Groups, id cards & hub failure

Thought provoking: my morning mail reports that the ID card servers at the university are down and that this effects “card readers” across campus.  Reminds one that hubs are a target for assorted criminal activity.  I wonder what boundry crossings people are discovering they can’t make right now?

Meanwhile I’m told we citizens get our new regional transportation passes at the end of the month so that getting on the bus and subway will involve bringing the card into physical proximity of the toll collecting gates.  RFID I presume.  So this morning I wonder if that system has a central point of failure?

When you work on standards it’s always interesting how one constituency has concerns that another constituency has to struggle to appreciate.  That’s the real work.  In the early days of the Liberty Alliance one of these was how extremely reluctant, to the point that it had the potential to be a deal breaker, the web site builders were to add anything that might effect their reliability.  That’s a severe barrier to adoption for any identity provider.  It is very difficult for an identity provider to guarantee that the system administrator’s bonus will never be adversely effected.

If I can’t get into the pool today who will compensate me?

Trait Transference

Consider this statement: “Alice says that Bob is lazy.” Is it better to summarize this as: “…Bob is lazy” or “Alice … is lazy”? The 2nd is very often better.
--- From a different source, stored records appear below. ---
Calculated properties

Pd7AlGe2 [I4/mmm], (100) surface, 6.0 Å film by DFT-HSE06 (remark: doubtful: it includes the strain energy of another functional's geometry) → surface energy 1.3 J/m^2
AcOH (10-10) [R-3m, no. 166], film 6.0 angstroms in thickness by DFT-PBEsol → surface energy 1.1 J/m^2
EuTiO3Cl (1 0 0) [C2/m, no. 12], film 9.3 angstroms in thickness by PBEsol+SOC → surface energy 1.0 J/m^2
Sc3Zr (0001) [P63/mmc, no. 194], film 5.1 angstroms in thickness by r2SCAN+D3(BJ)-ATM → surface energy 1.5 J/m^2
tetratantalum hafnium pentacarbide (0 0 1) [I4/mmm, no. 139], film 11.2 angstroms in thickness by DFT-PBEsol → surface energy 1.9 J/m^2
Rb2MgZn2Se4 (0 1 0) [C2/m, no. 12], film 8.0 angstroms in thickness by r2SCAN+rVV10 → surface energy 0.6 J/m^2
ZnV2O6 [Amm2], (110) surface, 5.6 Å film by PBEsol+U → surface energy 0.6 J/m^2
InGa3PAs3 [R3m], (11-20) surface, 6.1 Å film by DFT-r2SCAN → surface energy 0.7 J/m^2
TiTaSb (0 0 1) [I4/mmm, no. 139], film 7.1 angstroms in thickness by PET-OMat-S (machine-learned potential) → surface energy 0.6 J/m^2
RuNi2Ga3 (1 0 1) [P4/mmm, no. 123], film 8.4 angstroms in thickness by DFT-HSE06 (remark: doubtful: it includes the strain energy of another functional's geometry) → surface energy 2.0 J/m^2
magnesium hafnate (10-11) [R-3, no. 148], film 4.4 angstroms in thickness by r2SCAN+D3(BJ) → surface energy 1.2 J/m^2
MgNiO3 (1 0 0) [Pnma, no. 62], film 5.1 angstroms in thickness by AM05 (remark: doubtful: it includes the strain energy of another functional's geometry) → surface energy 1.3 J/m^2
DFT results

r2SCAN predicts that Mg4S2SeTe [P3m1] has a calculated band gap of 2.06 eV.
WC predicts that SnSi3O8 [Fmm2] (under 1 GPa) has a V/N of 20.0 Å3/atom.
PBE+D4 gives CaSe2 [I4/mmm] a V/N of 25.9 Å3/atom.
TPSS gives AlRuLa2O6 [P4/mmm] a density of electronic states g(E) within roughly 0.2 eV on either side of the Fermi level of 0.365 states/eV per atom and a max. atomic spin moment ms of 0.001 Bohr magnetons.
PBE gives Cu2Se [Fm-3m] (lattice parameters set to Cu2S values) an average nearest-neighbor distance of 2.417 angstrom and an avg. NN distance at the Se site (8 neighbors) of 2.417 angstrom.
Stillinger-Weber (force field) predicts that a 2D form of MoWS2Se2 (uniaxially strained by +0.8% along a shortest lattice vector) (remark: without LO-TO splitting) has a top zone-centre optical mode of 466 cm-1.
rVV10 predicts that W4S3Te5 [P3m1] has a formation enthalpy of -0.26 eV per atom.
LAK predicts that In4P2AsSb [R3m] (biaxially strained by +1.6% in the (0001) plane, cell otherwise fixed) has an E_strain of 5.565 meV/atom and an average in-plane stress (tensile positive) of 1.936 GPa.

Speakers mentions traits which reveal their own traits. What you say reveals your internal dialog.

So it’s with great amusement that I stumbled upon this paper. Trait Transference: Communicators take on the Qualities They Describe in Others. This paper makes a very similar argument, but the other way around. It argues that the dialog about others lays down the patterns that become the behaviors you yourself take on.

Who knows? Hard to run that controlled experiment! It’s a chicken and egg problem.

In either case, say nice things about other people – it will make you, or possible indicate you already are, a nicer person.

Meanwhile let me just say that you are very sexy!